You can do this too. If your rogue can’t make a session and your party is in the middle of hunting down the Dread Slavers Gang, well, nothing like having her head off to look for them by herself and now the party has to go running to catch up. Your Paladin isn’t going to be here when the next session about the Cult of the Brain Eaters finally shakes out? The group checks in his room and there’s clearly been a struggle and clues that point them to where the Cult is holed up. Hopefully, by the time the party catches up to where the missing player is, they’ll be ready to come back and you can bring everyone together for the end.

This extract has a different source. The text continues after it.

0.1667, 0.3941], ["Ga", 0.0, 0.5, 0.3548], ["Ga", 0.1667, 0.8333, 0.3548], ["Ga", 0.0, 0.0, 0.3548], ["Ga", 0.1667, 0.3333, 0.3548], ["Ga", 0.3333, 0.6667, 0.3548], ["Ga", 0.3333, 0.1667, 0.3548], ["Ga", 0.5, 0.5, 0.3548], ["Ga", 0.6667, 0.8333, 0.3548], ["Ga", 0.5, 0.0, 0.3548], ["Ga", 0.6667, 0.3333, 0.3548], ["Ga", 0.8333, 0.6667, 0.3548], ["Ga", 0.8333, 0.1667, 0.3548], ["N", 0.1667, 0.6667, 0.3419], ["N", 0.3333, 1.0, 0.3419], ["N", 0.1667, 0.1667, 0.3419], ["N", 0.3333, 0.5, 0.3419], ["N", 0.5, 0.8333, 0.3419], ["N", 0.5, 0.3333, 0.3419], ["N", 0.6667, 0.6667, 0.3419], ["N", 0.8333, 1.0, 0.3419], ["N", 0.6667, 0.1667, 0.3419], ["N", 0.8333, 0.5, 0.3419], ["N", 0.0, 0.8333, 0.3419], ["N", 1.0, 0.3333, 0.3419], ["H", 0.3333, 1.0, 0.3214], ["H", 0.1667, 0.1667, 0.3214], ["H", 0.3333, 0.5, 0.3214], ["H", 0.5, 0.8333, 0.3214], ["H", 0.6667, 0.6667, 0.3214], ["H", 0.6667, 0.1667, 0.3214], ["H", 0.8333, 0.5, 0.3214], ["H", 0.0, 0.8333, 0.3214], ["H", 1.0, 0.3333, 0.3214], ["Ga", 0.0048, 0.4996, 0.0005], ["Ga", 0.1656, 0.8324, 0.9998], ["Ga", 0.9985, 0.0011, 0.0019], ["Ga", 0.1663, 0.3337, 0.9993], ["Ga", 0.3342, 0.6654, 0.0017], ["Ga", 0.332, 0.1661, 0.9984], ["Ga", 0.4993, 0.5012, 0.9986], ["Ga", 0.6668, 0.8339, 0.0008], ["Ga", 0.495, 0.997, 0.9996], ["Ga", 0.6681, 0.3367, 0.9979], ["Ga", 0.8322, 0.6695, 0.0017], ["Ga", 0.8312, 0.1677, 0.0008], ["N", 0.1681, 0.6674, 0.0134], ["N", 0.3301, 0.9998, 0.0129], ["N", 0.1652, 0.1683, 0.0122], ["N", 0.3317, 0.4973, 0.013], ["N", 0.5005, 0.8319, 0.013], ["N", 0.4999, 0.3339, 0.0119], ["N", 0.6651, 0.6665, 0.0135], ["N", 0.8319, 0.0004, 0.0136], ["N", 0.6629, 0.1674, 0.0125], ["N", 0.8378, 0.5032, 0.0117], ["N", 0.0003, 0.8354, 0.0136], ["N", 0.0012, 0.3336, 0.0133], ["Ga", 0.1668, 0.6671, 0.0523], ["Ga", 0.333, 0.0004, 0.0517], ["Ga", 0.1673, 0.1676, 0.0518], ["Ga", 0.3333, 0.4991, 0.052], ["Ga", 0.5003, 0.8336, 0.0522], ["Ga", 0.5001, 0.3333, 0.0511], ["Ga", 0.6657, 0.6661, 0.0522], ["Ga", 0.833, 0.0001, 0.0524], ["Ga", 0.6656, 0.167, 0.0515], ["Ga", 0.8336, 0.4996, 0.0516], ["Ga", 0.0006, 0.8337, 0.0524], ["Ga", 0.0006, 0.3333, 0.0521], ["N", 0.0, 0.5, 0.065], ["N", 0.1667, 0.8333, 0.065], ["N", 0.0, 0.0, 0.065], ["N", 0.1667, 0.3333, 0.065], ["N", 0.3333, 0.6667, 0.065], ["N", 0.3333, 0.1667, 0.065], ["N", 0.5, 0.5, 0.065], ["N", 0.6667, 0.8333, 0.065], ["N", 0.5, 0.0, 0.065], ["N", 0.6667, 0.3333, 0.065], ["N", 0.8333, 0.6667, 0.065], ["N", 0.8333, 0.1667, 0.065], ["Ga", 0.0, 0.5, 0.1043], ["Ga", 0.1667, 0.8333, 0.1043], ["Ga", 0.0, 0.0, 0.1043], ["Ga", 0.1667, 0.3333, 0.1043], ["Ga", 0.3333, 0.6667, 0.1043], ["Ga", 0.3333, 0.1667, 0.1043], ["Ga", 0.5, 0.5, 0.1043], ["Ga", 0.6667, 0.8333, 0.1043], ["Ga", 0.5, 0.0, 0.1043], ["Ga", 0.6667, 0.3333, 0.1043], ["Ga", 0.8333, 0.6667, 0.1043], ["Ga", 0.8333, 0.1667, 0.1043], ["N", 0.1667, 0.6667, 0.1172], ["N", 0.3333, 1.0, 0.1172], ["N", 0.1667, 0.1667, 0.1172], ["N", 0.3333, 0.5, 0.1172], ["N", 0.5, 0.8333, 0.1172], ["N", 0.5, 0.3333, 0.1172], ["N", 0.6667, 0.6667, 0.1172], ["N", 0.8333, 1.0, 0.1172], ["N", 0.6667, 0.1667, 0.1172], ["N", 0.8333, 0.5, 0.1172], ["N", 0.0, 0.8333, 0.1172], ["N", 1.0, 0.3333, 0.1172], ["Ga", 0.1667, 0.6667, 0.1564], ["Ga", 0.3333, 1.0, 0.1564], ["Ga", 0.1667, 0.1667, 0.1564], ["Ga", 0.3333, 0.5, 0.1564], ["Ga", 0.5, 0.8333, 0.1564], ["Ga", 0.5, 0.3333, 0.1564], ["Ga", 0.6667, 0.6667, 0.1564], ["Ga", 0.8333, 1.0, 0.1564], ["Ga", 0.6667, 0.1667, 0.1564], ["Ga", 0.8333, 0.5, 0.1564], ["Ga", 0.0, 0.8333, 0.1564], ["Ga", 1.0, 0.3333, 0.1564], ["N", 0.0, 0.5, 0.1693], ["N", 0.1667, 0.8333, 0.1693], ["N", 0.0, 0.0, 0.1693], ["N", 0.1667, 0.3333, 0.1693], ["N", 0.3333, 0.6667, 0.1693], ["N", 0.3333, 0.1667, 0.1693], ["N", 0.5, 0.5, 0.1693], ["N", 0.6667, 0.8333, 0.1693], ["N", 0.5, 0.0, 0.1693], ["N", 0.6667, 0.3333, 0.1693], ["N", 0.8333, 0.6667, 0.1693], ["N", 0.8333, 0.1667, 0.1693], ["Ga", 0.0, 0.5, 0.2086], ["Ga", 0.1667, 0.8333, 0.2086], ["Ga", 0.0, 0.0, 0.2086], ["Ga", 0.1667, 0.3333, 0.2086], ["Ga", 0.3333, 0.6667, 0.2086], ["Ga", 0.3333, 0.1667, 0.2086], ["Ga", 0.5, 0.5, 0.2086], ["Ga", 0.6667, 0.8333, 0.2086], ["Ga", 0.5, 0.0, 0.2086], ["Ga", 0.6667, 0.3333, 0.2086], ["Ga", 0.8333, 0.6667, 0.2086], ["Ga", 0.8333, 0.1667, 0.2086], ["N", 0.1667, 0.6667, 0.2214], ["N", 0.3333, 1.0, 0.2214], ["N", 0.1667, 0.1667, 0.2214], ["N", 0.3333, 0.5, 0.2214], ["N", 0.5, 0.8333, 0.2214], ["N", 0.5, 0.3333, 0.2214], ["N", 0.6667, 0.6667, 0.2214], ["N", 0.8333, 1.0, 0.2214], ["N", 0.6667, 0.1667, 0.2214], ["N", 0.8333, 0.5, 0.2214], ["N", 0.0, 0.8333, 0.2214], ["N", 1.0, 0.3333, 0.2214], ["H", 0.3333, 1.0, 0.2419], ["H", 0.1667, 0.1667, 0.2419], ["H", 0.3333, 0.5, 0.2419], ["H", 0.5, 0.8333, 0.2419], ["H", 0.6667, 0.6667, 0.2419], ["H", 0.6667, 0.1667, 0.2419], ["H", 0.8333, 0.5, 0.2419], ["H", 0.0, 0.8333, 0.2419], ["H", 1.0, 0.3333, 0.2419], ["O", 0.2245, 0.4014, 0.8567], ["Si", 0.2392, 0.5006, 0.7064], ["Ca", 0.1152, 0.659, 0.6279], ["O", 0.3273, 0.7056, 0.6006], ["Ca", 0.8125, 0.1211, 0.6482], ["Ca", 0.2259, 0.9583, 0.8438], ["O", 0.508, 0.5164, 0.6558], ["O", 0.5086, 0.4965, 0.8252], ["O", 0.2762, 0.9176, 0.8024], ["Ca", 0.7672, 0.7493, 0.8818], ["Si", 0.6157, 0.8452, 0.8388], ["O", 0.1609, 0.5284, 0.8179], ["O", 0.8395, 0.7025, 0.9642], ["O", 0.4838, 0.4175, 0.7755], ["O", 0.6784, 0.3516, 0.9613], ["O", 0.6775, 0.5688, 0.743], ["O", 0.7125, 0.3763, 0.7728], ["O", 0.6934, 0.8287, 0.5985], ["O", 0.313, 0.1628, 0.9621], ["Si", 0.6228, 0.9765, 0.8918], ["Ca", 0.4936, 0.3389, 0.9415], ["O", 0.7445, 0.5645, 0.8483], ["Si", 0.1536, 0.3839, 0.8274], ["Ca", 0.668, 0.4942, 0.6259], ["O", 0.4787, 0.9721, 0.9638], ["O", 0.2546, 0.3535, 0.8056], ["O", 0.7016, 0.344, 0.5994], ["Si", 0.0578, 0.7362, 0.8805], ["Si", 0.2291, 0.8874, 0.7715], ["O", 0.1817, 0.7411, 0.8622], ["Si", 0.714, 0.5383, 0.711], ["O", 0.0334, 0.1852, 0.6599], ["O", 0.1725, 0.7121, 0.7707], ["O", 0.0086, 0.8365, 0.8664], ["Ca", 0.4232, 0.3977, 0.8677], ["O", 0.9932, 0.264, 0.8221], ["Si", 0.6898, 0.9986, 0.7163], ["O", 0.0407, 0.506, 0.9625], ["O", 0.9753, 0.9844, 0.9631], ["O", 0.2075, 0.5386, 0.9194], ["Ca", 0.6341, 0.7596, 0.6689], ["O", 0.1981, 0.3636, 0.6017], ["Si", 0.1263, 0.2105, 0.6861], ["Si", 0.4107, 0.471, 0.798], ["Ca", 0.1625, 0.9851, 0.9393], ["O", 0.8301, 0.38, 0.843], ["O", 0.9104, 0.5718, 0.8847], ["Ca", 0.3332, 0.7382, 0.8086], ["O", 0.5404, 0.5729, 0.895], ["O", 0.3131, 0.1142, 0.6018], ["O", 0.1286, 0.3355, 0.7055], ["O", 0.0931, 0.6669, 0.721], ["O", 0.8168, 0.0674, 0.7367], ["O", 0.6941, 0.9219, 0.8681], ["O", 0.4724, 0.1503, 0.9135], ["Si", 0.8324, 0.8352, 0.6108], ["Si", 0.181, 0.7187, 0.6932], ["O", 0.1464, 0.8138, 0.9633], ["Ca", 0.9429, 0.4381, 0.8026], ["O", 0.5539, 0.4144, 0.7004], ["O", 0.2494, 0.5688, 0.7361], ["O", 0.8315, 0.172, 0.9649], ["Ca", 0.7872, 0.3025, 0.7377], ["Ca", 0.7911, 0.1542, 0.8432], ["O", 0.4553, 0.7364, 0.844], ["O", 0.8357, 0.6927, 0.601], ["O", 0.541, 0.8489, 0.7274], ["Ca", 0.9919, 0.87, 0.6744], ["Si", 0.6765, 0.6095, 0.8245], ["O", 0.2138, 0.5922, 0.6841], ["O", 0.8262, 0.8373, 0.6431], ["Ca", 0.0126, 0.0383, 0.7454], ["O", 0.6476, 0.3472, 0.8807], ["Ca", 0.9517, 0.1537, 0.9365], ["O", 0.4914, 0.8449, 0.9055], ["Ca", 0.384, 0.5467, 0.6208], ["Ca", 0.3217, 0.819, 0.9376], ["O", 0.1127, 0.7824, 0.911], ["Ca", 0.9542, 0.6199, 0.9405], ["Si", 0.6548, 0.4806, 0.7712], ["O", 0.5201, 0.4959, 0.5991], ["O", 0.1577, 0.3515, 0.9606], ["Si", 0.8391, 0.3396, 0.6113], ["O", 0.8437, 0.2009, 0.6008], ["O", 0.0784, 0.0712, 0.7032], ["O", 0.1557, 0.989, 0.6427], ["O", 0.0952, 0.7357, 0.6697], ["O", 0.3982, 0.5266, 0.7025], ["O", 0.1244, 0.934, 0.7603], ["O", 0.4939, 0.7889, 0.6407], ["Ca", 0.143, 0.1678, 0.6227], ["O", 0.7053, 0.7618, 0.8331], ["O", 0.3186, 0.6412, 0.964], ["Si", 0.1794, 0.5029, 0.9509], ["O", 0.4319, 0.6165, 0.7867], ["O", 0.2941, 0.2868, 0.6765], ["O", 0.6918, 0.8324, 0.9632], ["O", 0.9767, 0.4842, 0.5999], ["O", 0.8479, 0.8475, 0.9207], ["O", 0.7604, 0.6835, 0.6955], ["Si", 0.4439, 0.9308, 0.725], ["Si", 0.1178, 0.594,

If you play their character, do so carefully

If you and your player are on the same page and/or can communicate some elements — perhaps you can text your missing player with the general situation and ask what they would do if they were there — you can actually run the missing PC as an NPC for the session. Really in synch groups can even have another player do this, running both their own character and the character of the missing player. Please note, this requires a great deal of trust and it should be taken seriously and treated with some respect.

Don’t make their character be completely out of character by doing something they would never do. It’s not funny, and it will generate hurt feelings super quick if you do, and if you intend for that person to come back and play that character then having them return to discover their PC got married to a Flumph might well end in them quitting the game — if you’re lucky. A player letting you or someone else at your table pilot their character is a show of trust, and doing things you know they’d hate and never do with their character is a violation of that trust.

But if you’re willing to be respectful, this can work. Mitch trusted me with Fizzl and before that, I was trusted with Mischief our Tiefling Rogue, and I like to believe I didn’t do them any disservices with my portrayals. Fizzl even helped save the day after he got kidnapped, so it worked out.

It comes down to respect

Your players are already trusting you a lot as DM — trusting you to help them tell stories and have fun adventures, to be equal parts referee and director as they range around like an improv theatre troupe that also kills stuff and loots it. If they can’t make a session, they’re trusting you not to punish them for it by doing something to or with their character that veers beyond that relationship of trust. So don’t veer. Stay in your lane as the DM and respect that trust, show you deserve it.

In the end, it’s the only way the game can work.